Imagine we use PHP + Memcached and extremely loaded project (about 100 hits per second or more). We have huge SQL query to perform, so we decide to cache it in Memcached. Now the cache has expired, and we need to perform that huge query again to cache it, but the problem is that all 100 users get on the site simultaneously, so theoretically the server gonna make SQL query 100 times at the same time to cache it after, so the server will go down I think.
How could we solve this? I think the query should perform one time, and another 99 guys should stay and wait the data existing in Memcached.
Upvotes: 1
Views: 826
Reputation: 884
My choice would be to add an additional cache status ("stale" for example) to mark cache entries that have been expired and are in a state of getting updated.
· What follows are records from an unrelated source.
Simulation summary

LaYN$_2$ [P4/mmm] by RPA@r²SCAN => energy of mixing from LaN and YN in the Fm-3m structure 102.5 meV/atom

Calculated properties

Task: estimate the r2SCAN + spin-orbit coupling result for Ga5Ta6 (P63/mmc) (r2SCAN structure).
Answer: specific Sharvin conductance, (0001) plane 0.355 ×10¹⁵ S/m², specific Sharvin conductance, (10-10) plane 0.301 ×10¹⁵ S/m², specific Sharvin conductance, (11-20) plane 0.303 ×10¹⁵ S/m² and specific Sharvin conductance, (10-11) plane 0.351 ×10¹⁵ S/m²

Calculated properties

compound	symmetry	system	theory	result
Ga2PSb	P3m1	-	PBE	density of states within about 0.2 eV of the Fermi energy 0.040 states/eV per atom
yttrium phosphide (001) surface	Fm-3m	22.4 Å thick layer	PBEsol	density of states within about 0.2 eV of the Fermi energy 0.106 states/eV per atom
NbSSe	P63mc	-	PBE+D3(BJ)	density of states within about 0.2 eV of the Fermi energy 0.905 states/eV per atom
C54 titanium disilicide (100) surface	-	4.8 Å thick layer	optB88-vdW	density of states within about 0.2 eV of the Fermi energy 0.643 states/eV per atom
TaWMo intermetallic	-	(010)-oriented slab, slab thickness of about 14 Å, indexed in the ordered cell, Mo atoms nearest the surface replaced with Re	PBEsol	density of states within about 0.2 eV of the Fermi energy 0.587 states/eV per atom
Ca2AgGe	Amm2	(010) surface, 3.9 Å film	PBE	density of states within about 0.2 eV of the Fermi energy 0.623 states/eV per atom
MgCd intermetallic	Pmma	(110) surface plane, 4.1 Å thick layer	PBEsol	density of states within about 0.2 eV of the Fermi energy 0.503 states/eV per atom
iron	-	(001)-oriented slab, around 7 angstroms thick, outermost iron swapped out for titanium	PBE	density of states within about 0.2 eV of the Fermi energy 1.156 states/eV per atom; spin polarization ratio near the Fermi energy 14.39 %; largest local spin magnetic moment μ_spin 2.748 Bohr magnetons
TiCoCuAl intermetallic	P4mm	(110) surface plane, 7.9 Å thick layer	r²SCAN+rVV10	density of states within about 0.2 eV of the Fermi energy 0.618 states/eV per atom
Mg3Cd intermetallic	Pm-3m	(111) surface plane, 7.6 Å thick layer	PBEsol	density of states within about 0.2 eV of the Fermi energy 0.561 states/eV per atom
TaNbAl6	C2/m	(010) surface, 7.7 Å film	PBE	density of states within about 0.2 eV of the Fermi energy 0.587 states/eV per atom
MoReS4 (molybdenum rhenium sulfide)	Pm	two-dimensional crystal, 2 monolayers	LDA	density of states within about 0.2 eV of the Fermi energy 0.478 states/eV per atom
ZrTi3N4 (zirconium titanium nitride)	C2/m	(010) surface plane, 6.1 Å thick layer	PBEsol	density of states within about 0.2 eV of the Fermi energy 0.477 states/eV per atom
3R-NbSe2	R3m	sheet, 1 layer	LDA	density of states within about 0.2 eV of the Fermi energy 0.865 states/eV per atom
cubic titanium carbide (001) surface	-	12.9 Å thick layer	LDA	density of states within about 0.2 eV of the Fermi energy 0.144 states/eV per atom
ZrCuInBi	P4/nmm	(100) surface, 6.3 Å film	WC	density of states within about 0.2 eV of the Fermi energy 0.618 states/eV per atom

* NaRh2P2 (space group Pnma): r²SCAN+rVV10 crystallographic density D_x 5.26 g/cm3, formation energy ΔE_cp relative to the most competing phases 57 meV atom⁻¹, cohesive energy (E_coh) 4.69 eV atom⁻¹, total density of states (TDOS) at E_F 0.28 per eV per atom
* Mo2NiO7 (space group R-3, no. 148): DFT (PBE) heat of formation -1.7 eV atom⁻¹
* rock-salt strontium oxide (space group Fm-3m, no. 225): DFT (PBE) theoretical min. direct gap 3.43 eV; vs experimental value: smallest direct gap = 5.79 eV (NaCl structure, 2 K, at X)
* RuKO3 (space group R-3, no. 148): r2SCAN meta-GGA crystallographic density D_x 4.29 g/cm3, formation energy ΔE_cp relative to the most competing phases 13 meV atom⁻¹, cohesive energy (E_coh) 4.53 eV atom⁻¹
* AlNi3Si (space group Pnma, no. 62): DFT (PBE) average volume per atom 12 A^3/atom
* γ-indium monoselenide: r2SCAN meta-GGA incompressibility 19 GPa; vs experimental value: bulk modulus = 35 GPa (3-layer polytype, ultrasonic measurement)
* NaHfI5 (space group C2/m): r2SCAN meta-GGA crystallographic density D_x 4.70 g/cm3, formation energy ΔE_cp relative to the most competing phases 9 meV atom⁻¹, cohesive energy (E_coh) 3.13 eV atom⁻¹
* Pt2Ti7B10 (space group Cmmm, no. 65): DFT (PBE) modulus of rigidity (G) 183 GPa, Young modulus 435 GPa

Simulation summary

Ni3CoO4 (Pm-3m), transition: Néel by r2SCAN+U fit to orders => Curie–Weiss temperature ΘCW from exchange parameters fitted to magnetic orderings -343 K, magnon bandwidth from energy mapping 121 meV
Mg4MnO5 (C2/m), transition: Néel by r2SCAN+U fit to orders => Curie–Weiss temperature ΘCW from exchange parameters fitted to magnetic orderings -102 K, magnon bandwidth from energy mapping 10 meV, magnon velocity from energy mapping 4.4 km/s
Ba3MnS5 (P63/m), transition: Néel by r2SCAN+rVV10 fit to orders => Curie–Weiss temperature ΘCW from exchange parameters fitted to magnetic orderings -305 K, magnon bandwidth from energy mapping 29 meV, magnon velocity from energy mapping 13.3 km/s
Mn2O3 (Cc), transition: Curie by r2SCAN+U fit to orders => Curie–Weiss temperature ΘCW from exchange parameters fitted to magnetic orderings 240 K, magnon bandwidth from energy mapping 66 meV, spin-wave stiffness D from energy mapping 55 meV Å² [experiment: Mn2O3 (phase not stated): Curie-Weiss temperature -176 K]
CoVF8 (P21), transition: Néel by r2SCAN+U fit to orders => Curie–Weiss temperature ΘCW from exchange parameters fitted to magnetic orderings -429 K, magnon bandwidth from energy mapping 51 meV, magnon velocity from energy mapping 19.9 km/s
MnSnO3(OH) (Cc), transition: Néel by r2SCAN+rVV10 fit to orders => Curie–Weiss temperature ΘCW from exchange parameters fitted to magnetic orderings -50 K, magnon bandwidth from energy mapping 8 meV, magnon velocity from energy mapping 2.8 km/s
Mg3NiO4 (Pm-3m), transition: Néel by r2SCAN+rVV10 fit to orders => Curie–Weiss temperature ΘCW from exchange parameters fitted to magnetic orderings -916 K, magnon bandwidth from energy mapping 195 meV, magnon velocity from energy mapping 69.3 km/s
potassium tetrafluoromanganate(III) (KMnF4) (R-3), transition: Curie by r2SCAN fit to orders => Curie–Weiss temperature ΘCW from exchange parameters fitted to magnetic orderings 149 K, magnon bandwidth from energy mapping 37 meV, spin-wave stiffness D from energy mapping 49 meV Å² [experiment: KMnF4 (P21/c): Curie-Weiss temperature -45 K (powder, magnetic susceptibility)]
CsNaNi2F6 (Amm2), transition: Néel by r2SCAN+rVV10 fit to orders => Curie–Weiss temperature ΘCW from exchange parameters fitted to magnetic orderings -434 K, magnon bandwidth from energy mapping 106 meV, magnon velocity from energy mapping 36.8 km/s
KPbFe2O3F3 (Pc), transition: Néel by r2SCAN+U fit to orders => Curie–Weiss temperature ΘCW from exchange parameters fitted to magnetic orderings -1159 K, magnon bandwidth from energy mapping 113 meV, magnon velocity from energy mapping 40.3 km/s
Na2WTcO6 (P21/c), transition: Néel by r2SCAN+U fit to orders => Curie–Weiss temperature ΘCW from exchange parameters fitted to magnetic orderings -946 K
YMo3O6 (R3), transition: Curie by r2SCAN+U fit to orders => Curie–Weiss temperature ΘCW from exchange parameters fitted to magnetic orderings -517 K, magnon bandwidth from energy mapping 102 meV, spin-wave stiffness D from energy mapping 184 meV Å²
pyrophanite (manganese titanate) (R-3), transition: Néel by r2SCAN+U fit to orders => Curie–Weiss temperature ΘCW from exchange parameters fitted to magnetic orderings -126 K, magnon bandwidth from energy mapping 11 meV, magnon velocity from energy mapping 3.4 km/s [experiment: Curie-Weiss temperature -219 K (I, magnetic susceptibility), highest magnon energy 10.7 meV (at 2 K, by inelastic neutron scattering)]
CsCoO2 (P212121), transition: Néel by r2SCAN+rVV10 fit to orders => Curie–Weiss temperature ΘCW from exchange parameters fitted to magnetic orderings -1230 K, magnon bandwidth from energy mapping 140 meV, magnon velocity from energy mapping 46.0 km/s
Ac2NiMnO6 (I4/m), transition: Curie by r2SCAN+U fit to orders => Curie–Weiss temperature ΘCW from exchange parameters fitted to magnetic orderings 432 K, magnon bandwidth from energy mapping 245 meV, spin-wave stiffness D from energy mapping 158 meV Å²
CsFeO2 (Ima2), transition: Néel by r2SCAN+rVV10 fit to orders => Curie–Weiss temperature ΘCW from exchange parameters fitted to magnetic orderings -2207 K, magnon bandwidth from energy mapping 201 meV, magnon velocity from energy mapping 65.0 km/s
NiMnF6 (R-3), transition: Curie by r2SCAN+U fit to orders => Curie–Weiss temperature ΘCW from exchange parameters fitted to magnetic orderings 60 K, magnon bandwidth from energy mapping 27 meV, spin-wave stiffness D from energy mapping 26 meV Å² [experiment: Curie-Weiss temperature 44 K (LiSbF6 type)]
sodium ferrite (NaFeO2) (Pna21), transition: Néel by r2SCAN+rVV10 fit to orders => Curie–Weiss temperature ΘCW from exchange parameters fitted to magnetic orderings -1796 K, magnon bandwidth from energy mapping 173 meV, magnon velocity from energy mapping 52.6 km/s
spinel mercury chromite, transition: Curie by r2SCAN+rVV10 fit to orders => Curie–Weiss temperature ΘCW from exchange parameters fitted to magnetic orderings 25 K [experiment: Curie-Weiss temperature -32 K (spinel)]
Ca2FeO4 (Pbca) by r2SCAN+U fit to orders => Curie–Weiss temperature ΘCW from exchange parameters fitted to magnetic orderings 556 K
beta-manganese dioxide, transition: Néel by r2SCAN+U fit to orders => Curie–Weiss temperature ΘCW from exchange parameters fitted to magnetic orderings -178 K [experiment: Curie-Weiss temperature -783 K (β (rutile), single crystal, Curie-Weiss fit above the Néel temperature, magnetic susceptibility)]
LiCuFe2S4 (P-1), transition: Néel by r2SCAN fit to orders => Curie–Weiss temperature ΘCW from exchange parameters fitted to magnetic orderings -1599 K
LiCrMoCl7 (Pc), transition: Curie by r2SCAN fit to orders => Curie–Weiss temperature ΘCW from exchange parameters fitted to magnetic orderings -163 K, magnon bandwidth from energy mapping 248 meV
Mg2MnPBr3 (P3m1), transition: Néel by r2SCAN+rVV10 fit to orders => Curie–Weiss temperature ΘCW from exchange parameters fitted to magnetic orderings -2597 K
layered LiCrO2 (R-3m), transition: Néel by r2SCAN fit to orders => Curie–Weiss temperature ΘCW from exchange parameters fitted to magnetic orderings -406 K [experiment: Curie-Weiss temperature -620 K (from the magnetic susceptibility)]
Fe2GaO4 (Imma), transition: Néel by r2SCAN+U fit to orders => Curie–Weiss temperature ΘCW from exchange parameters fitted to magnetic orderings 77 K
manganese(II) oxide (MnO) (P-6m2), transition: Néel by r2SCAN+U fit to orders => Curie–Weiss temperature ΘCW from exchange parameters fitted to magnetic orderings -631 K, magnon bandwidth from energy mapping 43 meV, magnon velocity from energy mapping 16.4 km/s [experiment: MnO (fcc, Fm-3m): Curie-Weiss temperature -610 K]
chromium(II,III) fluoride (Cr2F5) (C2/c), transition: Néel by r2SCAN+U fit to orders => Curie–Weiss temperature ΘCW from exchange parameters fitted to magnetic orderings -13 K [experiment: Curie-Weiss temperature -95 K (from the magnetic susceptibility)]
Cr2TiNbO8 (Imm2), transition: Curie by PBE+U fit to orders => Curie–Weiss temperature ΘCW from exchange parameters fitted to magnetic orderings 407 K, magnon bandwidth from energy mapping 173 meV, spin-wave stiffness D from energy mapping 93 meV Å²
Ac2NiO4 (I4/mmm), transition: Néel by r2SCAN+U fit to orders => Curie–Weiss temperature ΘCW from exchange parameters fitted to magnetic orderings -518 K, magnon bandwidth from energy mapping 114 meV, magnon velocity from energy mapping 47.9 km/s
rhombohedral lanthanum ferrite (R-3c), transition: Néel by r2SCAN fit to orders => Curie–Weiss temperature ΘCW from exchange parameters fitted to magnetic orderings -1324 K, magnon bandwidth from energy mapping 127 meV, magnon velocity from energy mapping 44.4 km/s [experiment: LaFeO3 (Pnma): Curie-Weiss temperature -2000 K (very approximate, Curie-Weiss law poorly obeyed)]
Tl2NiMnCl6 (P4/mmm), transition: Néel by PBE+U fit to orders => Curie–Weiss temperature ΘCW from exchange parameters fitted to magnetic orderings -170 K, magnon bandwidth from energy mapping 66 meV, magnon velocity from energy mapping 8.1 km/s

DFT results

Calculations on Y on Al's site in wurtzite AlN in P63mc (neutral) with r²SCAN + T-matrix (remark: not checked against measurements) yield a resonance frequency for phonon scattering of 3.8 THz.

Calculations on Cl_C in 3C-SiC (charge +1) with PBEsol (partly with r²SCAN force constants) + T-matrix (remark: not checked against measurements; the defect's scattering is probably a little low; a weak resonance can come from the cell's size; from a small supercell, whose images affect the defect strongly) yield a resonance frequency for phonon scattering of 5.6 THz.

With HSE06 (partly with r²SCAN force constants) + T-matrix, we obtain for interstitial C in diamond cubic Si in Fd-3m (neutral) (remark: not checked against measurements; rough, as its electronic state depends on the k-points; rough, as an atom is too loosely held to be harmonic) a resonance frequency for phonon scattering of 2.6 THz.

Calculations on B_As in As1 Ga1 (charge -2) with HSE06 (partly with r²SCAN force constants) + T-matrix (remark: not checked against measurements; the defect's scattering is probably a little low; a weak resonance can come from the cell's size) yield a resonance frequency for phonon scattering of 3.7 THz.

With HSE06 (partly with r²SCAN force constants) + T-matrix, we obtain for Ag on Mg's site in MgO in Fm-3m (charge -1) (remark: not checked against measurements; the defect's scattering is probably a little low; a weak resonance can come from the cell's size) a resonance frequency for phonon scattering of 3.3 THz.

With HSE06 (partly with r²SCAN force constants) + T-matrix, we obtain for Y on B's site in zinc-blende BP in F-43m (neutral, Y relaxed off the site) (remark: not checked against measurements; from a small supercell, whose images affect the defect strongly) a resonance frequency for phonon scattering of 2.5 THz.

With r²SCAN + T-matrix, we obtain for H_N in β-Si₃N₄ (2c (on the threefold axis) N site, charge +2) (remark: not checked against measurements; the defect's scattering is probably a little low; a weak resonance can come from the cell's size; this method makes the pure crystal's conductivity far too high; rough, as a distortion around the defect is nearly unstable) a resonance frequency for phonon scattering of 4.5 THz.

With PBEsol (partly with r²SCAN force constants) + T-matrix, we obtain for P on As's site in zinc-blende InAs in F-43m (neutral) (remark: not checked against measurements; the host's gap nearly or wholly closes in this functional) a resonance frequency for phonon scattering of 2.2 THz.

Calculations on Sr_C in cubic diamond (C) (charge -1, 1 unpaired electron) with r²SCAN + T-matrix (remark: not checked against measurements; leaves out scattering by the defect's spin or reorientation; its structure depends on the supercell's size) yield a resonance frequency for phonon scattering of 3.7 THz.

Calculations on Au_Al in alpha-Al₂O₃ (charge -2, Au relaxed off the site) with PBEsol (partly with r²SCAN force constants) + T-matrix (remark: not checked against measurements; the defect's scattering is probably a little low; a weak resonance can come from the cell's size) yield a resonance frequency for phonon scattering of 2.3 THz.

With r²SCAN + T-matrix, we obtain for Cuᵢ in c-BN (charge +1) (remark: not checked against measurements; the defect's scattering is probably a little low; a weak resonance can come from the cell's size) a resonance frequency for phonon scattering of 2.3 THz.

With PBEsol (partly with r²SCAN force constants) + T-matrix, we obtain for In on Si's site in zinc-blende GeSi in F-43m (ordered model, charge -1) (remark: not checked against measurements; the real, disordered material conducts heat much less well) a resonance frequency for phonon scattering of 1.8 THz.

So if a php process requests the cached data from memcached and find out its state is "expired", it will set the state to "stale", fetch a fresh version from the database and stores it as "valid" in memcached.
If another php process accesses the cached data with "stale" status, it will simple use the stale version, but will not fetch a fresh version from the database.
Now if you want to squeeze out the last bit of performance, the first php process wouldn't fetch the fresh data itself, but instead it would delegate this task to another instance (with rabbitmq for example) and also return the stale data.
Upvotes: 2
Reputation: 13417
We have huge SQL query to perform,
How often (lets assume hourly?). How long does it take (lets assume 30m)
First, no one (client, server, php, user) should be firing off the event that makes the query happen. You don't want anything on the front end that has to do with serving page requests blocking.
Instead, you execute the query in the background, thread, another machine, cron job (example: run query every 1 hour to provide fresh results). When the query completes you can write into memcache, all the while the system is running.
This way no page requests cause the query to fire (and thus block), additionally, you can steadily/consistently handle the 100 requests you were previously.
Additionally, you wouldn't execute 100 copies of the query in mysql. It would execute some in parallel (blocking the rest), but the other 90~ queries would all hit the sql query cache, so it wouldn't literally run the query 100 times.
I doubt you want to work at this place anyways.
Hopefully that makes sense!
Upvotes: 2